Free - Open to Public

Sign up and share on Facebook at
http://www.facebook.com/events/236695063101384

Ray McGovern will speak on the topic: 

The United States, Israel, and Iran

Ray McGovern worked as a CIA analyst from the administration of John F. Kennedy to that of George H. W. Bush. Ray’s duties included chairing National Intelligence Estimates and preparing the President’s Daily Brief, which he briefed one-on-one to President Ronald Reagan’s most senior national security advisers from 1981 to 1985.

In January 2003, McGovern helped create Veteran Intelligence Professionals for Sanity (VIPS) to expose the way intelligence was being falsified to “justify” war on Iraq.

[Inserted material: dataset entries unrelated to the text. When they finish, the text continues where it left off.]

Simulation summary

V2Al3 [C2/m] / r2SCAN+SOC / average DOS within approximately ±0.2 eV of the Fermi level: 0.341 states/eV per atom
BaZnTe2O7 [Ama2], -1% biaxial strain in the (001) plane / MACE-MPA-0 (machine-learned potential) / volume: 15 Å^3/atom [measured: unstrained BaZnTe2O7 (Ama2): volume = 14.12 Å³/atom (296 K, diffraction)]
SrVNO2 [Ima2] / PBEsol / volume: 11 Å^3/atom
CaCoS2O8 [C2/m] / r2SCAN+rVV10 (remark: doubtful) / reciprocal of the direction-averaged inverse hole effective mass: 8.904 m₀
InGa2P2Sb [Imm2], -1.5% uniaxial strain along [010] / HSE06 / cell parameter a: 4.093 Å / cell length b: 4.068 Å / c-axis length: 17.69 Å / ρ_calc: 4.937 g/cm3 / mean nearest-neighbour (NN) spacing: 2.468 Å / shortest Ga–X distance (X in the first shell): 2.417 Å
L21 NbRu2Al / LDA / average DOS within approximately ±0.2 eV of the Fermi level: 0.091 states/eV per atom
BiSO3F [P21/m] / SevenNet-0 (machine-learned potential) / volume: 18 Å^3/atom
K2AuBr2Cl2 [Cmmm] / r²SCAN (remark: doubtful: a missing or small moment may come from starting with too little spin, or none) / average DOS within approximately ±0.4 eV of the Fermi level: 0.327 states/eV per atom
MoPtAl2 [P4/mmm], on the lattice of MoCuAl2 / r²SCAN / mean nearest-neighbour (NN) spacing: 2.655 Å / average of the 12 shortest interatomic distances from the Pt site: 2.712 Å
MgGeP2 [I-42d] / HSE06 / computed direct gap E_g,dir: 2.125 eV [measured: MgGeP2 (sphalerite, F-43m): band gap = 2.0 eV]
NaCa2PO [P4/mmm] / PBEsol (remark: without LO-TO splitting) / highest phonon wavenumber at q = 0 (without LO–TO splitting): 492 cm-1
Ag4Pt2GaSi [P-6m2] / HSE06 / ΔE_f: -0.2 eV per atom
NaAg4Cl5 [I4/mmm] / HISS+SOC (remark: without LO-TO splitting) / highest phonon wavenumber at q = 0 (without LO–TO splitting): 199 cm-1
NiAlGe [F-43m] / PBEsol / average DOS within approximately ±0.2 eV of the Fermi level: 0.342 states/eV per atom / average Fermi velocity: 8.937 10⁵ m/s / Drude ħω_p (rms average over x, y and z): 7.215 eV / direction-averaged ρλ: 8.910 10⁻¹⁶ Ω m²
In2AlN3 [P3m1], at 10 GPa / B1WC / volume: 13 Å^3/atom
La2Al2O2Se3S [Pmc21] / r²SCAN / lowest zone-center optical phonon frequency (negative if imaginary): 62.22 cm-1
alpha-tin(II) oxide, -3% uniaxial strain along [110] / rVV10 (remark: without LO-TO splitting) / highest phonon wavenumber at q = 0 (without LO–TO splitting): 478 cm-1
Ba6In2ON [Fm-3m] / PBEsol / average DOS within approximately ±0.4 eV of the Fermi level: 0.830 states/eV per atom / isotropic shear modulus μ (Hill approximation): 17.23 GPa / isotropic Young's modulus in the Voigt–Reuss–Hill (VRH) scheme: 44.50 GPa / largest normal-mode wavenumber at the simulation cell's Brillouin-zone center: 288.0 cm-1 / ν_VRH: 0.291 / longitudinal acoustic velocity (polycrystalline average): 3.248 km s⁻¹
ZrRh2Li [P4/mmm] / r²SCAN / ΔE_f: -0.6 eV per atom
CdPbSnSe2Te [Imm2] / PBEsol (remark: doubtful: it relaxed to a cell whose proportions differ from the given one's by over 8%) / average DOS within approximately ±0.4 eV of the Fermi level: 0.139 states/eV per atom / largest normal-mode wavenumber at the simulation cell's Brillouin-zone center: 141.8 cm-1 / excess enthalpy over a mechanical mixture of Immm Pb2SnSe2Te and Immm Cd2SnSe2Te: 11.60 meV atom⁻¹
HgSe [P3221], -1.5% uniaxial strain along [1-100] / PBEsol / lowest zone-center optical phonon frequency (negative if imaginary): 26.63 cm-1
In3AlSb4 [Pmm2] / PET-OMat-S (machine-learned potential) / volume: 35 Å^3/atom
LuInTe2 [R3m] / PET-OMAD-S (machine-learned potential) / volume: 31 Å^3/atom
KGaGeS4 [I-4], on the lattice of KGaSnS4 / HSE06 / computed direct gap E_g,dir: 3.691 eV
indium gallium zinc oxide (InGaZnO4) [R3m] / PBEsol / volume: 12 Å^3/atom
La2TiNbGe2 [P-4m2], +1% biaxial strain in the (001) plane / r²SCAN / out-of-plane strain normal to (001): -1.076 %
Zr2ZnC [P63/mmc] / optB86b-vdW / average DOS within approximately ±0.2 eV of the Fermi level: 0.790 states/eV per atom
Nb5Ge [Cmmm] / SCAN+rVV10 (remark: doubtful: it includes the strain energy of another functional's geometry) / ΔE_f: -0.2 eV per atom
In4AsP3 [Cm], on the lattice of In4SbP3 / TASK / computed direct gap E_g,dir: 1.094 eV
Pt4Sn3SiS4 [P1] / PBEsol / volume: 18 Å^3/atom
orthorhombic osmium diboride, -2% biaxial strain in the (001) plane / TPSS / average DOS within approximately ±0.2 eV of the Fermi level: 0.195 states/eV per atom / ΔE vs. the undeformed cell: 17.05 meV atom⁻¹ / average in-plane stress (tensile positive): -15.39 GPa
LaCuIn3 [Fmm2] / HSE06 / computed E_g: 0.0 eV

On the afternoon of the day (Feb. 5, 2003) Secretary of State Colin Powell misled the UN Security Council on Iraq, VIPS sent an urgent memorandum to President George W. Bush, in which VIPS gave Powell a C minus for content. 

On March 2, 2006, McGovern returned the Intelligence Commendation Medallion given him at retirement for “especially meritorious service,” explaining, “I do not want to be associated, however remotely, with an agency engaged in torture.” 

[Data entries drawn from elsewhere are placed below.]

First-principles data

Compound, Space group, Method, Electronic permittivity by r2SCAN
Lu2GeO5, C2/c, DFT-r2SCAN, 3.53
Na3NdCl6, R3, DFT-r2SCAN, 2.61
hafnium carbodiimide, "Pbcn, No. 60", DFT-r2SCAN, 4.29
ordered Ge0.75Si0.25, "Pmc2_1, No. 26", DFT-r2SCAN, 13.97
Lu2O2Se, P-3m1, DFT-r2SCAN, 5.27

On May 4, 2006, in Atlanta, McGovern made national news by confronting Secretary of Defense Donald Rumsfeld on live TV with pointed questions like: “Why did you lie to get us into a war that was not necessary and that has caused these kinds of casualties?”

Ray’s opinion pieces have appeared in many leading newspapers in the United States and abroad.  He has debated at the Oxford Forum and appeared on Charlie Rose, The Newshour, CNN, and numerous other TV & radio programs and documentaries. Ray has lectured to a wide variety of audiences.

Ray leads the “Speaking Truth to Power” section of Tell the Word, an expression of the ecumenical Church of the Saviour in inner-city Washington.  He also teaches at its Servant Leadership School. » read more »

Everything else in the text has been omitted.